— WORK REQUEST —
Every line of the data is to be output verbatim.

[Opening INPUT FOR THIS TASK section]

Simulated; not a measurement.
{"formula": "Pd4InSe8", "space_group": "F-43m", "property": "electric field gradients and quadrupole couplings", "method": {"name": "r²SCAN", "program": "dft", "known_error": "In our tests on 74 crystals, 83 quadrupole couplings of various elements lay typically 10% from the measured ones, and within 25% four times in five, though small ones can be far off."}, "notes": ["The gradients are for atoms at rest. Vzz is the tensor's principal value of largest size. A site's number counts its element's sites in the structure's order.", "Spin–orbit coupling is left out, which can move the gradients at and beside In. In our tests it moved some heavy elements' by next to nothing, and Bi's in Bi₂Se₃ by over half."], "values": {"sites": {"Pd": {"Vzz_1e21_V_per_m2": null}, "In": {"Vzz_1e21_V_per_m2": 0.0}, "Se1": {"Vzz_1e21_V_per_m2": 4.76, "asymmetry": 0.0, "Vzz_axis": "along ⟨111⟩ (towards a neighbouring In)"}, "Se2": {"Vzz_1e21_V_per_m2": 6.22, "asymmetry": 0.0, "Vzz_axis": "along ⟨111⟩"}}}, "structure": {"cell": {"a": 10.72}, "sites": [["Pd", "16e", 0.3817, 0.3817, 0.3817], ["In", "4a", 0, 0, 0], ["Se", "16e", 0.1406, 0.1406, 0.1406], ["Se", "16e", 0.6145, 0.6145, 0.6145]], "relaxed_in": "r²SCAN", "starting_structure": "a calculated one from the Alexandria database"}, "ground_state": {"method": "r²SCAN", "program": "dft", "energy_above_hull_meV_per_atom": 85, "magnetic_order": "none"}, "notes_on_the_results": {"notes": ["In 10²¹ V/m², Vzz comes out as −1.19 (asymmetry 0.00) at Pd. That isn't given as a value, since it's what is left of large parts that cancel, on which our codes have disagreed.", "By Löwdin's projections, Se1's p orbital along the axis of Vzz holds 1.41 electrons, and the two across it 1.50 each on average; Se2's p orbital along the axis of Vzz holds 1.40 electrons, and the two across it 1.45 each on average. These counts move charge from anions to cations, so they compare only between sites with like neighbours, and to about 0.03 electron. In our tests an imbalance of under 0.2 electron followed the gradient poorly."]}, "run_times": {"this_property": ["r²SCAN single point with electric field gradients, 2 runs (13 atoms): 46 s (7×7×7 k-mesh) and 54 s (9×9×9 k-mesh) on 4 vCPUs (Intel Xeon).", "r²SCAN single point (13 atoms, 7×7×7 k-mesh): 49 s on 4 vCPUs (Intel Xeon).", "Together these used 9.9 vCPU-minutes."]}}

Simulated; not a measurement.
{"formula": "Y3O3Te", "space_group": "R-3", "property": "spin–orbit splittings at the band edges", "method": {"name": "r²SCAN with spin–orbit coupling", "program": "dft", "known_error": "In our tests on 11 semiconductors with no atom heavier than tellurium, r²SCAN's split-off energies were typically 5% under the measured ones (in Carrier and Wei, arXiv:cond-mat/0403409), while its gaps are usually too narrow, and its spin splittings have had only one test against measurement (Sakano et al., arXiv:1205.3005)."}, "notes": ["The bands, and so the gap, were made self-consistent with spin–orbit coupling, with no atom moved.", "The crystal has an inversion, which with time reversal keeps every level twofold, so no band's spins are split.", "Coordinates of k are in the reciprocal axes of the conventional cell."], "caution": "The crystal's structure or ground state is in some doubt; see the notes after the results.", "values": {"r²SCAN_gap_without_the_coupling_eV": 0.15, "r²SCAN_gap_with_the_coupling_eV": 0.15, "valence_top_at": "zone-boundary point k = (0.5, 0, 0.5)", "conduction_bottom_at": "zone-boundary point k = (0, 0, 1.5)", "valence_spin_splitting_meV": 0, "valence_spin_splitting_coefficient_α_eV_Å": 0, "conduction_spin_splitting_meV": 0, "conduction_spin_splitting_coefficient_α_eV_Å": 0}, "structure": {"cell": {"a": 6.654, "c": 21.506}, "sites": [["Y", "18f", 0.0006, 0.3277, 0.1011], ["O", "18f", 0.0009, 0.3354, 0.8735], ["Te", "6c", 0, 0, 0.3333]], "relaxed_in": "r²SCAN", "starting_structure": "a calculated one from the Alexandria database"}, "ground_state": {"method": "r²SCAN", "program": "dft", "energy_above_hull_meV_per_atom": 107, "magnetic_order": "none"}, "notes_on_the_results": {"notes": ["Without the coupling, neither edge is a threefold level that lies clear of the other bands, so no split-off energy is given.", "The remaining notes are on the crystal's structure and ground state.", "In r²SCAN, a gap as narrow as this crystal's is often half the real one, or less."]}, "run_times": {"this_property": ["r²SCAN+SOC single point with band energies (14 atoms, 4×4×4 k-mesh, with a search for the band edges over many further k-points): 11 s on 16 vCPUs (AMD EPYC)."]}}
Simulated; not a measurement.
{"formula": "AgBiOS", "space_group": "Pcca", "property": "spontaneous polarisation and its reversal", "method": {"name": "the symmetry of the structure as r²SCAN relaxed it, within 0.03 Å", "program": "dft", "known_error": "A shallow polar well can be lost in this method, as that of SbSI, a real ferroelectric, was in our tests."}, "notes": ["The values leave out spin–orbit coupling.", "The remaining notes are on the crystal's structure and ground state.", "r²SCAN puts Cu's and Ag's filled d levels too high, so such a compound's gap is typically 0.6 to 1.1 eV too narrow, and can close.", "With spin–orbit coupling a gap in r²SCAN is usually too narrow, so it needn't be nearer the real one than the gap without."], "values": {"spontaneous_polarisation_μC_per_cm2": 0}, "structure": {"cell": {"a": 5.507, "b": 9.437, "c": 5.583}, "sites": [["Ag", "4d", 0.25, 0, 0.1325], ["Bi", "4c", 0, 0.3672, 0.25], ["O", "4e", 0.25, 0.5, 0.0015], ["S", "4c", 0, 0.7933, 0.25]], "relaxed_in": "r²SCAN", "starting_structure": "a calculated one from the Open Quantum Materials Database"}, "ground_state": {"method": "r²SCAN", "program": "dft", "energy_above_hull_meV_per_atom": 0, "magnetic_order": "none"}, "notes_on_the_results": {"notes": ["The polar starting structure relaxes into one that isn't polar, and so has nothing to reverse.", "The remaining notes are on the crystal's structure and ground state.", "The crystal's relaxation began in space group P2_1 with 16 atoms in the primitive cell, and ended within 0.03 Å of the higher symmetry of space group Pcca."]}}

[Closing INPUT FOR THIS TASK section]

— RESULT FOR THIS EXERCISE —
Simulated; not a measurement.
{"formula": "Pd4InSe8", "space_group": "F-43m", "property": "electric field gradients and quadrupole couplings", "method": {"name": "r²SCAN", "program": "dft", "known_error": "In our tests on 74 crystals, 83 quadrupole couplings of various elements lay typically 10% from the measured ones, and within 25% four times in five, though small ones can be far off."}, "notes": ["The gradients are for atoms at rest. Vzz is the tensor's principal value of largest size. A site's number counts its element's sites in the structure's order.", "Spin–orbit coupling is left out, which can move the gradients at and beside In. In our tests it moved some heavy elements' by next to nothing, and Bi's in Bi₂Se₃ by over half."], "values": {"sites": {"Pd": {"Vzz_1e21_V_per_m2": null}, "In": {"Vzz_1e21_V_per_m2": 0.0}, "Se1": {"Vzz_1e21_V_per_m2": 4.76, "asymmetry": 0.0, "Vzz_axis": "along ⟨111⟩ (towards a neighbouring In)"}, "Se2": {"Vzz_1e21_V_per_m2": 6.22, "asymmetry": 0.0, "Vzz_axis": "along ⟨111⟩"}}}, "structure": {"cell": {"a": 10.72}, "sites": [["Pd", "16e", 0.3817, 0.3817, 0.3817], ["In", "4a", 0, 0, 0], ["Se", "16e", 0.1406, 0.1406, 0.1406], ["Se", "16e", 0.6145, 0.6145, 0.6145]], "relaxed_in": "r²SCAN", "starting_structure": "a calculated one from the Alexandria database"}, "ground_state": {"method": "r²SCAN", "program": "dft", "energy_above_hull_meV_per_atom": 85, "magnetic_order": "none"}, "notes_on_the_results": {"notes": ["In 10²¹ V/m², Vzz comes out as −1.19 (asymmetry 0.00) at Pd. That isn't given as a value, since it's what is left of large parts that cancel, on which our codes have disagreed.", "By Löwdin's projections, Se1's p orbital along the axis of Vzz holds 1.41 electrons, and the two across it 1.50 each on average; Se2's p orbital along the axis of Vzz holds 1.40 electrons, and the two across it 1.45 each on average. These counts move charge from anions to cations, so they compare only between sites with like neighbours, and to about 0.03 electron. In our tests an imbalance of under 0.2 electron followed the gradient poorly."]}, "run_times": {"this_property": ["r²SCAN single point with electric field gradients, 2 runs (13 atoms): 46 s (7×7×7 k-mesh) and 54 s (9×9×9 k-mesh) on 4 vCPUs (Intel Xeon).", "r²SCAN single point (13 atoms, 7×7×7 k-mesh): 49 s on 4 vCPUs (Intel Xeon).", "Together these used 9.9 vCPU-minutes."]}}

Simulated; not a measurement.
{"formula": "Y3O3Te", "space_group": "R-3", "property": "spin–orbit splittings at the band edges", "method": {"name": "r²SCAN with spin–orbit coupling", "program": "dft", "known_error": "In our tests on 11 semiconductors with no atom heavier than tellurium, r²SCAN's split-off energies were typically 5% under the measured ones (in Carrier and Wei, arXiv:cond-mat/0403409), while its gaps are usually too narrow, and its spin splittings have had only one test against measurement (Sakano et al., arXiv:1205.3005)."}, "notes": ["The bands, and so the gap, were made self-consistent with spin–orbit coupling, with no atom moved.", "The crystal has an inversion, which with time reversal keeps every level twofold, so no band's spins are split.", "Coordinates of k are in the reciprocal axes of the conventional cell."], "caution": "The crystal's structure or ground state is in some doubt; see the notes after the results.", "values": {"r²SCAN_gap_without_the_coupling_eV": 0.15, "r²SCAN_gap_with_the_coupling_eV": 0.15, "valence_top_at": "zone-boundary point k = (0.5, 0, 0.5)", "conduction_bottom_at": "zone-boundary point k = (0, 0, 1.5)", "valence_spin_splitting_meV": 0, "valence_spin_splitting_coefficient_α_eV_Å": 0, "conduction_spin_splitting_meV": 0, "conduction_spin_splitting_coefficient_α_eV_Å": 0}, "structure": {"cell": {"a": 6.654, "c": 21.506}, "sites": [["Y", "18f", 0.0006, 0.3277, 0.1011], ["O", "18f", 0.0009, 0.3354, 0.8735], ["Te", "6c", 0, 0, 0.3333]], "relaxed_in": "r²SCAN", "starting_structure": "a calculated one from the Alexandria database"}, "ground_state": {"method": "r²SCAN", "program": "dft", "energy_above_hull_meV_per_atom": 107, "magnetic_order": "none"}, "notes_on_the_results": {"notes": ["Without the coupling, neither edge is a threefold level that lies clear of the other bands, so no split-off energy is given.", "The remaining notes are on the crystal's structure and ground state.", "In r²SCAN, a gap as narrow as this crystal's is often half the real one, or less."]}, "run_times": {"this_property": ["r²SCAN+SOC single point with band energies (14 atoms, 4×4×4 k-mesh, with a search for the band edges over many further k-points): 11 s on 16 vCPUs (AMD EPYC)."]}}
Simulated; not a measurement.
{"formula": "AgBiOS", "space_group": "Pcca", "property": "spontaneous polarisation and its reversal", "method": {"name": "the symmetry of the structure as r²SCAN relaxed it, within 0.03 Å", "program": "dft", "known_error": "A shallow polar well can be lost in this method, as that of SbSI, a real ferroelectric, was in our tests."}, "notes": ["The values leave out spin–orbit coupling.", "The remaining notes are on the crystal's structure and ground state.", "r²SCAN puts Cu's and Ag's filled d levels too high, so such a compound's gap is typically 0.6 to 1.1 eV too narrow, and can close.", "With spin–orbit coupling a gap in r²SCAN is usually too narrow, so it needn't be nearer the real one than the gap without."], "values": {"spontaneous_polarisation_μC_per_cm2": 0}, "structure": {"cell": {"a": 5.507, "b": 9.437, "c": 5.583}, "sites": [["Ag", "4d", 0.25, 0, 0.1325], ["Bi", "4c", 0, 0.3672, 0.25], ["O", "4e", 0.25, 0.5, 0.0015], ["S", "4c", 0, 0.7933, 0.25]], "relaxed_in": "r²SCAN", "starting_structure": "a calculated one from the Open Quantum Materials Database"}, "ground_state": {"method": "r²SCAN", "program": "dft", "energy_above_hull_meV_per_atom": 0, "magnetic_order": "none"}, "notes_on_the_results": {"notes": ["The polar starting structure relaxes into one that isn't polar, and so has nothing to reverse.", "The remaining notes are on the crystal's structure and ground state.", "The crystal's relaxation began in space group P2_1 with 16 atoms in the primitive cell, and ended within 0.03 Å of the higher symmetry of space group Pcca."]}}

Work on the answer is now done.